PROMPT: Word for word, transcribe the material below from its first line to the line with "DFT results", both included.
+ + + +
Simulation summary

formula & symmetry & case & theory & remark & result \\
\hline
Ba2Y3Si2O8F5 & Pba2 & holes & r2SCAN + SOC & The holes are so heavy that they may hop rather than move in bands, which the calculation assumes & Seebeck coefficient (1e+18 cm⁻³ doping, 300 K) 737 μV/K; Seebeck coefficient (1e+19 cm⁻³ doping, 300 K) 538 μV/K; Seebeck coefficient (1e+20 cm⁻³ doping, 300 K) 339 μV/K; Seebeck coefficient (1e+21 cm⁻³ doping, 300 K) 134 μV/K \\
KHg(CN)2I & Cmcm & - & r2SCAN and r2SCAN+rVV10 & - & low-frequency dielectric constant 12 \\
Calculated properties

At the PBEsol level, indium substituting for antimony (In_Sb) in tetragonal TiHfSb (space group P4/nmm, No. 129) (1 of 8 replaced) shows a density of states N(E) averaged over approximately E_F ± 0.4 eV of 0.654 states/eV per atom.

DFT results

- tetragonal Ag₂InGaTe₄ (space group I-42m), temperature: 300: Boltzmann equation in PET-MAD, on a structure that the potential relaxed and DFT didn't coherence fraction κ_C/κ_L at room temperature (MLIP, BTE) 4.01 %, 4ph share of the total scattering rate of heat-carrying phonons at room temperature (phonon BTE with an ML potential) 21.3 %, phonon mean-free-path at a normalised accumulated thermal conductivity of 0.5 at room temperature (Peierls–Boltzmann equation, ML interatomic potential) 65.0 nm, κ_lat (a axis, 300 K, MLIP-BTE) 2.25 W/(m K), phononic thermal conductivity κ_ph parallel to the crystallographic b axis at room temperature from the BTE with a machine learning potential (MLP) 2.25 W/(m K), c-axis κ_lat at room temperature from Boltzmann transport with a machine-learned force field 1.96 W/(m K)
- Fe2OsAl2Si3 (space group P-1), temperature: 300: Boltzmann equation in r²SCAN κ_l,avg at room temperature (r²SCAN) 8.66 W/(m K), lowest principal lattice thermal conductivity at room temperature from the phonon Boltzmann equation with r2SCAN force constants 8.13 W/(m K), ratio of κ_L in the most conductive direction to that in the least conductive at room temperature (Boltzmann transport, r²SCAN) 1.14, mean relative phonon linewidth at room temperature (r2SCAN) 1.0 %, wave-like tunneling fraction of the lattice thermal conductivity at room temperature from the Boltzmann transport equation with r2SCAN 3.00 %
- tetragonal Ge₅SbTe₄ (space group I4/mmm): r²SCAN+rVV10 plasma frequency along the a axis 4.15 eV, unscreened plasma frequency along b 4.15 eV, plasma frequency for light polarized along c 2.87 eV, intraband plasma frequency maximised over crystal directions 4.15 eV
- orthorhombic Y₉Sn₄S₁₀ (space group Cmmm): r2SCAN meta-GGA V/N 23.6 A^3/atom
- monoclinic KNaBaGa₂O₂N₂ (space group P2/m): r2SCAN meta-GGA formation energy per atom -1.25 eV per atom
- trigonal Ni₂Be₂Si (space group P3m1), (01-11) surface plane, spin polarization neglected: r2SCAN meta-GGA specific surface energy 2.08 J/m²
- tetragonal Fe₂CoRh (space group P4/mmm), (110) surface plane: r2SCAN meta-GGA workfunction 4.83 eV
- bismuth ruthenate pyrochlore, (111) surface plane: r2SCAN meta-GGA specific surface energy 0.93 J/m²
- rhombohedral MoNOF₇ (space group R3m): HSE06 hybrid DFT calculated VBM–CBM gap 4.38 eV
- tetragonal ferric arsenate (space group I4₁md): r²SCAN+U bulk elastic modulus 208 GPa
- cubic CePtSn (space group F-43m): r2SCAN meta-GGA V/N 25.0 A^3/atom [expt.: CePtSn (Pna21): volume 23.07 Å³/atom (diffraction)]
- 9R-barium ruthenate: r2SCAN meta-GGA formation energy per atom -2.04 eV per atom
+ + + +
SOLUTION TO THIS PROBLEM:
Simulation summary

formula & symmetry & case & theory & remark & result \\
\hline
Ba2Y3Si2O8F5 & Pba2 & holes & r2SCAN + SOC & The holes are so heavy that they may hop rather than move in bands, which the calculation assumes & Seebeck coefficient (1e+18 cm⁻³ doping, 300 K) 737 μV/K; Seebeck coefficient (1e+19 cm⁻³ doping, 300 K) 538 μV/K; Seebeck coefficient (1e+20 cm⁻³ doping, 300 K) 339 μV/K; Seebeck coefficient (1e+21 cm⁻³ doping, 300 K) 134 μV/K \\
KHg(CN)2I & Cmcm & - & r2SCAN and r2SCAN+rVV10 & - & low-frequency dielectric constant 12 \\
Calculated properties

At the PBEsol level, indium substituting for antimony (In_Sb) in tetragonal TiHfSb (space group P4/nmm, No. 129) (1 of 8 replaced) shows a density of states N(E) averaged over approximately E_F ± 0.4 eV of 0.654 states/eV per atom.

DFT results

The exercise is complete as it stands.